Great benefit available to businesses from clean alternative sources of energy
November 28, 2014
Great benefit available to businesses from clean alternative sources of energy

The use of clean alternative sources of energy is something that can be of great benefit to local businesses.

Executive director of the St Vincent and the Grenadines Chamber of Industry and Commerce (SVGCIC) Anthony Regisford made this point on Thursday, November 20, during an energy symposium, which was held at the Methodist Church Hall in Kingstown.{{more}}

Speaking to a gathering of business people at the symposium, which was held as part of Caricom Energy Week, Regisford said that when he was first introduced to Solar Photo Voltaic (Solar PV) technology over 25 years ago, the technology was extremely expensive, but that has changed and as a result, can help businesses and individuals save money on their energy bill.

He noted also that the cost of these systems keeps declining.

Regisford added that 25 years ago, Solar PV was an emerging technology. Now, “fast forward 25 years and look at the difference that the technology can make to the business sector and our lives.”

He stressed that our first domestic and commercial use of solar energy was for heating water, “before, water heaters were invariably electrical, which consumed a lot of energy; now almost everyone with water heaters uses solar.”

The Chamber head said that energy efficiency and cheaper alternative sources of energy are not the same, but are related and that businesses must pay close attention to energy efficiency, even before making the leap to a Solar PV system.

“We must employ the use of LED lighting and energy efficient appliances, in addition to ensuring that air conditioned spaces are properly insulated,” said Regisford, while noting that in terms of businesses being competitive, energy cost is critical.

“In Trinidad, the cost per kilowatt per hour is six times less than what it is in St Vincent. Unlike Trinidad, we do not produce oil, so if our businesses are to be competitive, then finding cheaper energy sources is imperative. This has become a cliché, but nonetheless remains a very important point,” said Regisford, who is of the opinion that in addition to the cost benefit of Solar PV, the idea of using clean energy is a responsible social thing to do.

“Managing our carbon footprint makes the right kind of statement to the rest of the world and will have a positive impact on tourism,” Regisford pointed out.

He urged the business community to pay close attention to the developments in clean alternative energy sources and to also focus on making their business operations energy efficient.

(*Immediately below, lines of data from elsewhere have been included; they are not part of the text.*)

Within PBEsol, AgAlSnTe3S [P1] is found to have an ω_max(Γ) of the simulation cell of 400.8 cm⁻¹, an AgAlSnTe4–AgAlSnS4 mixing energy (I-4 endmembers as reference) of 11.97 meV/atom and a directional harmonic mean hole mass ⟨1/m_h*⟩⁻¹ of 0.257 m_e.
Within r2SCAN+rVV10, GeBi2Te4 [R-3m] (-1% strain applied along the [0001] axis) is found to have an average volume per atom of 32 Å3/atom. As measured, unstrained GeBi2Te4 (R-3m) has a volume of 29.61 Å³/atom (diffraction).
SiGe3C6 [Cm] was studied in PBEsol (remark: doubtful: the gap is so narrow that the bands may be inverted), where its electron effective mass equals 0.50 m_e.
MnFeInGa [Pmmm] was studied in MS-PBEl (remark: doubtful: it includes the strain energy of another functional's geometry), where its MnFeGa2–MnFeIn2 mixing energy (P4/mmm endmembers as reference) equals 57.40 meV/atom.
Within PBEsol, Co3Pt6Ni2Pd [P-1] is found to have a Poisson's ratio (Voigt–Reuss–Hill average) of 0.307, a polycrystalline P-wave velocity of 4.966 km s⁻¹, a v_t (polycrystal) of 2.619 km s⁻¹ and a Debye temperature (elastic) of 367.3 K.
Within LAK, GeSiC2 [R3m] (on the lattice of TiSiC2) is found to have a calculated band gap of 2.1 eV.
AgHg2ScSe3S [Cm] (with the lattice vectors of AgHg2GaSe3S) was studied in GW (G0W0 from r2SCAN), where its calculated min. direct gap equals 1.769 eV.
Within PBEsol, TiFeNiSi2 [I-4m2] (remark: without LO-TO splitting) is found to have a top zone-centre optical mode of 556 cm⁻¹.
CoCuPd8 [Cmmm] was studied in GAM, where its average volume per atom equals 15 Å3/atom.
In2GaAlN4 [I-4] was studied in SCAN, where its calculated band gap equals 1.3 eV.
CaAl3Zn [I4mm] (with the lattice vectors of CaMg3Zn) was studied in HSE06, where its calculated band gap equals 0.0 eV.
MgHfZn [I4mm] was studied in r2SCAN, where its a-axis lattice constant equals 3.067 angstrom, its c-axis lattice parameter equals 12.03 angstrom, its ρ equals 7.870 g cm⁻³ and its average nearest-neighbor distance equals 2.838 angstrom.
Calculations on In2ZrBr6 [P4/mnc] with DFT-r2SCAN yield a D_calc of 4.48 g/cm³, a signed distance to the hull of all other phases (positive above) of -28 meV/atom and a cohesive energy of the solid of 3.31 eV/atom.

With DFT-r2SCAN, we obtain for Co2NiPt [Imma] a maximum local moment m_max of 2.06 μ_B, a μ0M of 1.19 T, a spin polarization ratio at the Fermi energy (absolute value) of 61 % and an energy change from FM to the most stable non-FM ordering of 131 meV per magnetic atom.

Calculations on potassium molybdate [I-42d, tetragonal] with DFT-r2SCAN yield a mean atomic volume of 22.1 A^3/atom. As measured, K2MoO4 (C2/m) has a volume of 18.21 Å³/atom (diffraction).

Calculations on BeCaSiO4 [Cc, monoclinic] with DFT-HSE06 yield a computed electronic band gap of 7.01 eV.

With r2SCAN+rVV10, we obtain for PbAu2O4 [I41/a] a D_calc of 11.20 g/cm³, a signed distance to the hull of all other phases (positive above) of -103 meV/atom and a cohesive energy of the solid of 3.79 eV/atom.

With r2SCAN+rVV10, we obtain for Cu2KF4 [P-1, triclinic] (remark: the magnetic order is undecided) a net spin moment of 0.14 μB/atom.

Calculations on lithium arsenide [P6/mmm, hexagonal] with DFT-PBE yield a D_calc of 1.83 g/cm³ and a cohesive energy of the solid of 2.56 eV/atom. Experimentally, Li3As (hexagonal, P63/mmc) has a density of 2.42 g/cm³ (calculated from crystal structure).

Calculations on MgMnFeOsO6 [R3] with DFT-r2SCAN yield a D_calc of 6.67 g/cm³, a signed distance to the hull of all other phases (positive above) of 56 meV/atom and a cohesive energy of the solid of 5.31 eV/atom.

Calculations on AcRhTe [F-43m] with DFT-r2SCAN yield a net spin moment of 0.00 μB/atom.

Calculations on Bi2SrCs4 [P4_2/mcm, tetragonal] with DFT-HSE06 yield a computed electronic band gap of 0.63 eV.

Calculations on Cr3Mn2S6 [C2/m, monoclinic] with DFT-r2SCAN yield a ΔHf of -1.01 eV/atom.

With r2SCAN+U, we obtain for Fe3Y2Ba3O12 [P1, triclinic] a maximum local moment m_max of 3.91 μ_B, a μ0M of 0.00 T and an energy change from FM to the most stable non-FM ordering of -31 meV per magnetic atom.

With r2SCAN with spin-orbit coupling in second variation, we obtain for OsTiFeO6 [P312, trigonal] a μ_orb of the most magnetic atom (r2SCAN) of 0.035 μ_B.

With DFT-r2SCAN, we obtain for AuV3C [Pm-3m, cubic] a bulk elastic modulus of 192 GPa.

Calculations on CoCuCs3O5 [P-1, triclinic] with DFT-r2SCAN yield a ΔHf of -1.28 eV/atom.

Calculations on AlYBa2O5 [P2_1/m, monoclinic] with DFT-r2SCAN yield a computed electronic band gap of 4.18 eV.

Calculations on MgKAs [P4/nmm, tetragonal] with DFT-HSE06 yield a computed electronic band gap of 1.95 eV.

With DFT-PBE, we obtain for GaCuF6 [P321, trigonal] a maximum local moment m_max of 0.97 μ_B, a μ0M of 0.00 T and an energy change from FM to the most stable non-FM ordering of -203 meV per magnetic atom.

Calculations on Co2CuNaO4 [P-3m1, trigonal] with r2SCANh yield a net spin moment of 0.00 μB/atom.

Calculations on Rb2MgBr4 [I4/mmm] with DD-r2SCANH with spin-orbit coupling yield a computed electronic band gap of 6.83 eV.

Calculations on LiMn2Ti3O8 [C2/m] with r2SCAN+U yield a ΔHf of -2.83 eV/atom.

With DFT-HSE06, we obtain for Bi2MgSrK2 [Pmc2_1, orthorhombic] a computed electronic band gap of 0.59 eV.

Calculations on LiOH·H2O [Pm] (species: H2O, start: crystal) with r2SCAN+D4 (remark: the crystal is unstable) yield a reaction energy for H2O evolution of 0.69 eV per molecule.

With DFT-r2SCAN, we obtain for NaSbO3 [Pnma] a mean atomic volume of 12.6 A^3/atom. Experimentally, NaSbO3 (Pnma) has a volume of 11.21 Å³/atom (diffraction).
Computed values

r2SCAN meta-GGA predicts that Sc2MgHf (R-3m) has a plasma energy of 2.22 eV, a r.m.s. Fermi speed of 2.62 ×10⁵ m/s, an electrical resistivity times electron MFP of 27.7 ×10⁻¹⁶ Ω m², a minimum plasma frequency of 0.56 eV, a maximum plasma energy ħω_p of 2.69 eV and a resistivity–mean free path product along the best axis of 18.9 ×10⁻¹⁶ Ω m². r2SCAN meta-GGA gives Tb2Re3Si5 (P4/mnc) a plasma energy of 1.96 eV, a r.m.s. Fermi speed of 2.62 ×10⁵ m/s, an electrical resistivity times electron MFP of 36.5 ×10⁻¹⁶ Ω m², a minimum plasma frequency of 1.21 eV, a maximum plasma energy ħω_p of 2.93 eV and a resistivity–mean free path product along the best axis of 17.6 ×10⁻¹⁶ Ω m². r2SCAN meta-GGA predicts that LiBa3Tc2O9 (P-3m1) has a plasma energy of 1.12 eV, a r.m.s. Fermi speed of 1.68 ×10⁵ m/s, an electrical resistivity times electron MFP of 73.4 ×10⁻¹⁶ Ω m², a minimum plasma frequency of 0.90 eV, a maximum plasma energy ħω_p of 1.21 eV and a resistivity–mean free path product along the best axis of 69.9 ×10⁻¹⁶ Ω m². r2SCAN meta-GGA gives CePt4In (F-43m) a plasma energy of 2.73 eV, a r.m.s. Fermi speed of 2.37 ×10⁵ m/s and an electrical resistivity times electron MFP of 19.2 ×10⁻¹⁶ Ω m². r2SCAN meta-GGA gives orthorhombic iridium palladium germanide IrPd₃Ge₂ (Ibam) a plasma energy of 3.96 eV, a r.m.s. Fermi speed of 5.19 ×10⁵ m/s, an electrical resistivity times electron MFP of 16.9 ×10⁻¹⁶ Ω m², a minimum plasma frequency of 3.84 eV, a maximum plasma energy ħω_p of 4.09 eV and a resistivity–mean free path product along the best axis of 16.0 ×10⁻¹⁶ Ω m². r2SCAN meta-GGA gives tetragonal Ti-Co-Ru-Zn compound TiCoRuZn (P4mm) a plasma energy of 2.98 eV, a r.m.s. Fermi speed of 2.98 ×10⁵ m/s, an electrical resistivity times electron MFP of 17.9 ×10⁻¹⁶ Ω m², a minimum plasma frequency of 1.56 eV, a maximum plasma energy ħω_p of 3.48 eV and a resistivity–mean free path product along the best axis of 13.3 ×10⁻¹⁶ Ω m². r2SCAN meta-GGA gives CoIr (I41/amd) a plasma energy of 5.59 eV, a r.m.s. Fermi speed of 4.04 ×10⁵ m/s, an electrical resistivity times electron MFP of 6.90 ×10⁻¹⁶ Ω m², a minimum plasma frequency of 5.23 eV, a maximum plasma energy ħω_p of 5.76 eV and a resistivity–mean free path product along the best axis of 6.63 ×10⁻¹⁶ Ω m². r2SCAN meta-GGA gives rhombohedral Pt-Cu-Sn compound PtCu₂Sn₄ (R3̄m) a plasma energy of 6.69 eV, a r.m.s. Fermi speed of 10.0 ×10⁵ m/s, an electrical resistivity times electron MFP of 11.5 ×10⁻¹⁶ Ω m², a minimum plasma frequency of 6.36 eV, a maximum plasma energy ħω_p of 6.85 eV and a resistivity–mean free path product along the best axis of 10.9 ×10⁻¹⁶ Ω m².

The symposium also heard from Fidel Neverson, who runs a Solar PV business. Neverson spoke about the opportunities, benefits and cost of solar energy while stressing that the system, once installed, eventually pays for itself over a period of time, while helping persons save on their energy bill.

Meanwhile, energy consultant Recardo ‘Ricky’ Adams said the symposium was held as a follow-up event of Caricom, Energy Week 2014, the theme of which was: “Achieving climate and economic resilience through sustainable development.”

He revealed that the symposium was put on by the Energy Unit, with support from Caricom and the German government, in collaboration with the SVGCIC.

Caricom Energy Week was launched at Vinlec’s Lowmans Power Plant on Monday, November 17.

The event on Thursday, November 20, which was dubbed “Green Business Day,” was also an energy expo, showcasing energy saving products that are sold locally by a number of companies.